The region faces real risks, with higher interest rates, less capital flowing in and tight fiscal space. It is imperative that the region find ways to boost growth from within.

This is not new, of course. Challenges in boosting productivity through everything from tax to labour market reforms have been widely analyzed. There is one low-hanging fruit that is less understood: the need for more and better investment in infrastructure.

Latin America and the Caribbean invests too little in comparison to other regions, but also in relation to the region’s need to close large infrastructure gaps. The region ranks below all major regions, except Sub-Saharan Africa, in infrastructure quality. We have found deficiencies in crucial sectors like energy and transport when compared to advanced economies.

The challenge is to reverse this situation and support economic growth by raising productivity. The gains might be enormous. Our estimates show that if countries can increase infrastructure investment enough to close the gap with OECD countries, then overall productivity could grow by 75 per cent with respect to the historical average. This means the region’s income per capita could double in almost half the time.

The question is how infrastructure can be improved in a moment of high debt levels and tight fiscal budgets, a moment in which governments lack resources for public investment. A promising alternative is private investment. There are many private funds looking for yields above the international interest rate, and infrastructure projects can be a useful outlet for those funds considering the profile of risk and return.
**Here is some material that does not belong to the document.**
{"compound": "the hcp Ru(0001) / about 5 Å of melt-quenched TaN / hcp Ru(0001) junction", "system": "the lowest in energy of 3 small samples, listed from the bottom up, close-packed rows parallel", "method": "DFT-PBEsol", "remark": "the same calculation in r2SCAN missed its lab check; a learned potential made the glass", "rigid work of separation (at the weakest rigid cut) [J/m²]": 4.47, "relaxed work of separation (at the weakest rigid cut) [J/m²]": 1.98, "rigid work of separation (between the lower Ru and the TaN) [J/m²]": 5.43, "rigid work of separation (between the TaN and the upper Ru) [J/m²]": 5.12}
{"compound": "w-GaN with 12.5% Ti and 4.17% compensating vacancies on the cation sublattice", "system": "zero external stress, random alloy modelled by one Ga40Ti6N48 SQS", "method": "DFT-r2SCAN", "remark": "the same calculation in r2SCAN+rVV10 missed its lab check", "optical permittivity perpendicular to c": 5.65, "optical permittivity along c": 5.80}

What is missing are ways of connecting the available supply of global financing with local demand.

Unfortunately, many countries in the region lack suitable frameworks to identify, select and develop complex infrastructure projects that combine public and private resources. And there is not yet an asset class that would help provide financing for infrastructure at different stages of the project’s life cycle. One step in the right direction is to attract institutional investors like pension funds, insurance companies and sovereign wealth funds that have the available resources and match them to projects that meet their need for long-term returns for their investments.

At the national level, countries could establish funds that issue infrastructure bonds to attract institutional investors. The proceeds would be invested in project-level Special Purpose Vehicles (SPVs), perhaps refinancing loans extended by commercial banks for the construction phase. Project risks would be carefully analyzed and managed. Our study goes into more detail how to resolve financing bottlenecks.
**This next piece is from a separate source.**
* splitting of a free NiCl2 molecule into neutral NiCl and Cl fragments: r²SCAN-D4//ωB97X-D3(BJ) (remark: not checked against measurements) bond cleavage energy at 0 K 4.28 eV
* the gas-phase dissociation NiO(OH) → Ni(OH) + O: CCSD(T)//ωB97X-D3(BJ) (remark: not checked against measurements; spin-contaminated) bond cleavage energy at 0 K 3.92 eV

Investing better is the key to higher growth. This means directing investment to those infrastructure projects that best close gaps impacting productivity in other sectors of the economy, particularly in those with high growth potential.

We also found that failure to invest more in infrastructure hurts the poor the most, likely because they spend more of their income on infrastructure services. Without the necessary investments, households in the lower 40 per cent of the income distribution will lose 11 percentage points of real income over a 10-year period.
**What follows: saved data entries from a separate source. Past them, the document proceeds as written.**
Sr4Mn4Sn3Ge (space group I4mm) was studied in DFT-PBEsol (remark: not the ground state; without LO-TO splitting), where its ω_max(Γ) equals 215 cm⁻¹.
PtIn2 (space group Fm-3m) (+2.4% biaxial strain in the (111) plane) was studied in BLYP, where its mean atomic volume equals 25 Å^3/atom. Experimentally, unstrained PtIn2 (Fm-3m) has a volume of 21.37 Å³/atom (diffraction).
Within r2SCAN+rVV10, GaSb3STe5 (space group R3m, rhombohedral) is found to have a mean atomic volume of 30 Å^3/atom.
Lu2Sc2S3O4 (space group Amm2, orthorhombic) was studied in DFT-PBEsol, where its bulk modulus equals 114 GPa.
Ca2Cu2NAs (space group P-6m2, hexagonal) was studied in hybrid DFT (HSE06), where its N(E) within ~0.2 eV of EF equals 0.042 states/eV per atom.
Within MN15-L, zircon-type ScAsO4 is found to have a computed minimum direct energy gap of 5.264 eV.
Within DFT (r2SCAN), MnCo2Ga3 (space group P4/mmm, tetragonal) (-3.6% biaxial strain parallel to (110)) is found to have a strain along the (110) plane normal of 2.550 %.
Within r2SCAN+rVV10, LuMgNO (space group P4/mmm, tetragonal) is found to have a formation energy of -2.5 eV atom⁻¹.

Infrastructure investments have multiplier effects on local economies and boost growth in trade partners. If a positive shock to infrastructure lifts GDP in Argentina, Brazil, Chile, Colombia and Mexico by US$13 billion from well-chosen infrastructure investments, regional growth could increase 0.5 per cent annually for three years.

Latin America and the Caribbean finds itself at a crucial moment, where growth prospects are mediocre, external risks are considerable, and domestic factors, like tight fiscal budgets, create significant challenges. Improving infrastructure is a way to help unlock the region’s potential and set its citizens on a path to greater prosperity.

Eric Parrado is Chief Economist at the Inter-American Development Bank.